BA372 — Tarchitecture — Marketecture
- "Marketing and technical
aspects of the system work together to achieve business objectives." (p. 51)
traditional software architect or chief technologist —> developer, software engineer frame-of-mind (e.g., TMitTB)
manager responsible for the system's role in the business/organization —> business frame-of-mind.
- Hohmann's point: these two sets of objectives often conflict with each other (at least in the short run)
- project management triangle:
- Example: free vs. nonfree (enterprise) version; e.g., "$50,000 boolean flag" (p. 52).
- Spend time reengineering an application to use less memory or buy more memory?
- Spend time engineering a 3NF relational schema or accept duplications of data?
- Build components in house or outsource them?
- Technical and market 'forces' in solution development (p. 53):
- Core technologies, competitive landscapes and target markets are all 'forces' which are in permanent flux;
e.g., Industry 4.0:
- super lean / just-in-time,
- individualized manufacturing; e.g., Harley-Davidson's paint street can change paint colors in < 30 seconds.
Different motorcycle models are interspersed on the assembly line,
- same-day delivery,
- Problem domain; e.g., credit card processing, water resources simulation,
airline routing, airport passenger routing, on-line book selling, inventory management, etc.:
- Have established one or just a few architectural patterns.
- Both tarchitects and marketects MUST have a thorough understanding of the problem domain:
- Requirements gathering / needs analysis.
- Business process modeling.
- Hohmann's requirements for a tarchitect:
- Deep understanding of the problem domain.
- Must have gone through several full release cycles of (the) product(s).
- Explains why the (domain) consulting/software development model is so successful.
- Technology base: "technology base must support the tarchitecture as motivated by the problem domain." (p. 57).
- RSS-Lisp vs.
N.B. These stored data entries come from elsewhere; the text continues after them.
Estimates, from a fitted model

For each compound: ML-estimated out-of-plane lattice constant [ångströms]; ML-estimated thermal conductivity [W/(m K)]; ML-estimated atomic volume [Å^3]; ML-estimated formation enthalpy [eV/atom]
trigonal Na3TbV2O8 (P-3) | 6.32 2.40 14.1 -2.69
I41/a Eu0.51Sr0.49MoO4 | 12.38 2.90 14.2 -2.71
tetragonal Sm2Co5B9 (I4/mmm) | 8.19 19.2 10.1 -0.50
R-3m K6Na2HfH24Cr6O36 | 11.00 1.63 12.0 -1.55
tetragonal CrSiB2Ru4 (I4/mcm) | 6.26 15.6 11.3 -0.40
tetragonal RbHoC8O8 (P4/mcc) | 10.31 2.83 13.1 -1.25
P-421m CaEu2Si2O7 | 6.41 2.88 14.3 -3.39
tetragonal Dy0.01La0.99MnSbO (P4/nmm) | 9.75 3.93 22 -1.94
P-6m2 YRe6As4 | 4.953 8.4 16.0 -0.26
P-31c K3CrBr6 | 13.70 0.72 33 -1.63
tetragonal K0.7DyAg0.3Sb2 (P4/nmm) | 12.57 10.3 30 -0.82
hexagonal Mn2.94Sn0.25Ge0.75 (P63/mmc) | 4.635 5.8 14.0 -0.12
tetragonal BaNiS2O8 (P43212) | 14.71 3.01 12.6 -2.01
rhombohedral LaCo0.8Ni0.2O3 (R-3c) | 17.21 3.30 11.3 -2.58
hexagonal Nb0.12Ta0.88Se2 (P63/mmc) | 19.01 4.45 22 -0.92
rhombohedral strontium hexafluorozirconate (R-3m) | 8.60 2.05 13.5 -4.12
hexagonal EuGa2N2 (P63/mmc) | 11.12 9.5 14.5 -0.88
R3c NiPb0.99Cd0.01O3 | 14.47 4.84 11.6 -1.09
tetragonal Ba2PtSi2O7 (P-421m) | 5.56 2.72 15.3 -2.89
tetragonal Zr0.91Co0.09O2 (P42/nmc) | 8.21 4.52 11.3 -3.56
tetragonal Ge0.629Si0.111V0.21O2 (P42/mnm) | 7.34 6.4 10.2 -2.15
rhombohedral Sr8Re2Mo3O24 (R-3m) | 23.05 1.50 13.7 -2.63
tetragonal LaPd0.27Au0.73Sb2 (P4/nmm) | 11.80 11.5 26 -0.87
tetragonal PrAl2Zn1.7P0.3 (I4/mmm) | 13.19 21.8 19.2 -0.55
R-3 C6H4Br5Ti2S4 | 9.99 1.87 19.9 -0.38
P4/mmm V3Cu | 6.01 11.6 13.4 0.01
trigonal K25Sb3O18 (P-3) | 8.81 1.42 20 -1.58
hexagonal B3OAl5 (P63/mcm) | 9.27 30.1 11.7 -0.62
rhombohedral Rb2LiCrF6 (R-3m) | 14.13 1.48 14.3 -3.13
tetragonal SrNaZr2F11 (I41/a) | 14.21 1.36 13.6 -3.95
rhombohedral Ge0.616Zn0.264Zr0.005Sb0.1Te (R3m) | 19.69 0.96 28 -0.28
tetragonal BaEuFe2O5 (P4/nmm) | 9.52 3.29 13.2 -2.49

Riverware C++.
- HTTP / XML / SOAP / JSON —> Web services —> Service-Oriented
- Leading vs. bleeding edge. (Sullivan/Beach (working paper): HRO workers; e.g., military / power / aviation industry: "not
infatuated with new technology...")
- Beware of resumé-driven design.
- Where tarchitecture & marketecture meet:
- "Create results now while working in the long run" (The market wants (or can support) it now, but architecture is
- "World-class marketects approach their task from a perspective of time that easily distinguishes them from those less skilled. Instead of listening to what
customers want now (easy), they extrapolate multiple streams of data, including current requests, to envision what customers will want 18 to 24 months into the
future (hard)." (p.57/58)
- "Envisioning the future on behalf of customers, even when they can't
articulate what they want, is the world-class marketect's key distinguishing feature." (p.58)
- Cummings in 'Jack of Two Trades' (Computerworld, Apr. 2013): "We need IT to be the kind of organization that knows the (business) problem before they know it."
- "Like their marketect counterparts, world-class tarchitects also extrapolate multiple streams of data and envision a technological future that provides superior value to their
- Example: If my marketect expects steep increases in system use in a year or two, should I use Access as my database?
If so, I better write my database creation scripts in standard SQL.
- In other words: !!! Consider specific needs as instances of a (more general) class of extrapolated needs !!!
- In yet other words: !!! Every time you recognize a specific problem as an instance of a class of problems, you create
the opportunity to not only solve the specific problem (kludge), but also similar future problems) !!!
- In still other words: !!! Generalize !!!
- However; be careful not to overdue this. Taken to the extreme, any particular case is a case of 'something,'
yet designing a system which can handle 'anything and everything' is doomed for both failure to finish and extreme complexity.
- Harness feedback:
- Have people know their roles:
- Some things tarchitects and marketects should never do (p. 60):
- Make promises ($$, delivery schedules, etc.) to (potential) customers without first checking back.
- Preclude/exclude opportunities without first checking back.
- Lie or gamble; being considered uncertain is less harmful than being considered a liar.
- Working in clarity:
- Tarchitects and marketects both understand problem domain.
- Problem: Why is a marketect not understanding the problem domain worse than a tarchitect not understanding it.
- Agree on common means of documentation and representation; e.g., language; set of terms.
- Mutual respect for each other's responsibilities and accountabilities.
- Make the data available; transparency.